We next compared the generalization performance of 5 neural network models: CNN, CRNN (Bartz et al. 2017), CRNN (Alashban et al. 2022), AttNN (De Andrade et al. 2018), CRNN*, and TDNN (Snyder et al. 2018). Among all the models, AttNN showed the best performance, which highlights the importance of LSTM and attention blocks for spoken language recognition.
Finally, we computed the pairwise accuracy and studied the effect of tuplemax loss. It turns out, that tuplemax loss degrades both accuracy and pairwise accuracy compared to softmax.
In conclusion, our results constitute a new benchmark for spoken language recognition on the Mozilla Common Voice dataset. Better results could be achieved in future studies by combining different embeddings and extensively investigating promising neural network architectures, e.g. transformers.
In Part III we will discuss which audio transformations might help to improve model performance.
- Alashban, Adal A., et al. “Spoken language identification system using convolutional recurrent neural network.” Applied Sciences 12.18 (2022): 9181.

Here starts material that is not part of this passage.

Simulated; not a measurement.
{"formula": "Cs6BrCl5", "space_group": "C2/m", "property": "orbital make-up of the electronic states", "method": {"name": "r²SCAN+rVV10, with Löwdin's projections of the states", "program": "our DFT code", "known_error": "In our tests on 61 crystals, our DFT code and VASP agreed within 0.05 eV on a centre and 1 point on a share nine times in ten, but another choice of orbitals often changes a share by 10 to 60% of itself, and typically moves a centre by 0.1 eV, or by 0.3 for an early metal's d and 0.7 for a metal's p."}, "notes": ["Our DFT code projects the states on free atoms' orbitals, made orthogonal by Löwdin's method, and our own script averages over energy, so counts and shares are approximate.", "A shell's centre is the mean energy of the middle 80% of its filled states, over all its element's atoms, and its marks are the means around their 10% and 90% points. Its count includes its share of the bonds, so a formally empty shell has one too.", "Energies are from the valence-band top, and states are counted down to −17 eV. A shell may have gaps between its marks, so its centre is a mean and needn't be a level. Weight in a distant band can pull a mark far out, and the centre too.", "The shares of the highest filled and the lowest empty state are means over any states that are degenerate with them. Those within 0.3 eV can differ, since a flatter band nearby can outweigh that state.", "The empty d shell of Cs isn't projected on, so the other atoms' shares take in part of that weight.", "These states are calculated without spin–orbit coupling, which would split Br 4p and Cs 5p.", "The remaining notes are on the crystal's structure and ground state.", "The gap of a halide in r²SCAN+rVV10 is typically 25 to 35% too narrow, by our tests."], "caution": "Some of these results are doubtful; see the notes after them.", "structure": {"cell": {"a": 8.542, "b": 14.794, "c": 8.54, "beta": 109.5}, "sites": [["Cs", "4i", 0.257, 0, 0.7467], ["Cs", "8j", 0.2443, 0.3294, 0.7455], ["Br", "2a", 0, 0, 0], ["Cl", "2d", 0, 0.5, 0.5], ["Cl", "4g", 0, 0.3325, 0], ["Cl", "4h", 0, 0.1637, 0.5]], "relaxed_in": "r²SCAN+rVV10", "starting_structure": "a calculated one from the Alexandria database"}, "values": {"filled_shells": {"Cs 5p": {"electrons_per_atom": 6.0, "centre_eV": -6.03, "lower_mark_eV": -6.2, "upper_mark_eV": -5.9}, "Br 4p": {"electrons_per_atom": 5.8, "centre_eV": -0.11, "lower_mark_eV": -0.5, "upper_mark_eV": 0.0}, "Cl 3p": {"electrons_per_atom": 5.8, "centre_eV": -0.48, "lower_mark_eV": -0.7, "upper_mark_eV": -0.3}}, "shares_within_0.3_eV_of_the_valence_band_top_percent": {"Br 4p": 49, "Cl 3p": 46, "the rest": 5}, "shares_within_0.3_eV_of_the_conduction_band_bottom_percent": {"Cl 3p": 1, "the rest": 99}, "shares_of_the_highest_filled_state_percent": {"Br 4p": 73, "Cl 3p": 22, "the rest": 5}, "shares_of_the_lowest_empty_state_percent": {"the rest": 100}}, "ground_state": {"method": "r²SCAN+rVV10", "program": "our DFT code", "energy_above_hull_meV_per_atom": 41, "magnetic_order": "none"}, "notes_on_the_results": {"notes": ["The highest energy at which Cs 5p holds most of the states is −5.84 eV, and the next band begins 4.95 eV above that.", "The rest of the states lies in shells that aren't named, such as most elements' outer s, or in no orbital, as between the atoms. At the conduction-band bottom it is so large that the named shells are a poor description. Most metals' empty p shells aren't projected on, so their neighbours' counts and shares take in part of that weight."]}, "run_times": {"this_property": ["Our DFT code, r²SCAN+rVV10 single point with density of states (12 atoms, 48 k-points, 448-point k-mesh for the density of states): 62 s on 16 vCPUs (Intel Xeon)."]}}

- Bartz, Christian, et al. “Language identification using deep convolutional recurrent neural networks.” Neural Information Processing: 24th International Conference, ICONIP 2017, Guangzhou, China, November 14–18, 2017, Proceedings, Part VI 24. Springer International Publishing, 2017.
- De Andrade, Douglas Coimbra, et al. “A neural attention model for speech command recognition.” arXiv preprint arXiv:1808.08929 (2018).
- Snyder, David, et al. “Spoken language recognition using x-vectors.” Odyssey. Vol. 2018. 2018.
- Wan, Li, et al. “Tuplemax loss for language identification.” ICASSP 2019–2019 IEEE International Conference on Acoustics, Speech and Signal Processing (ICASSP). IEEE, 2019.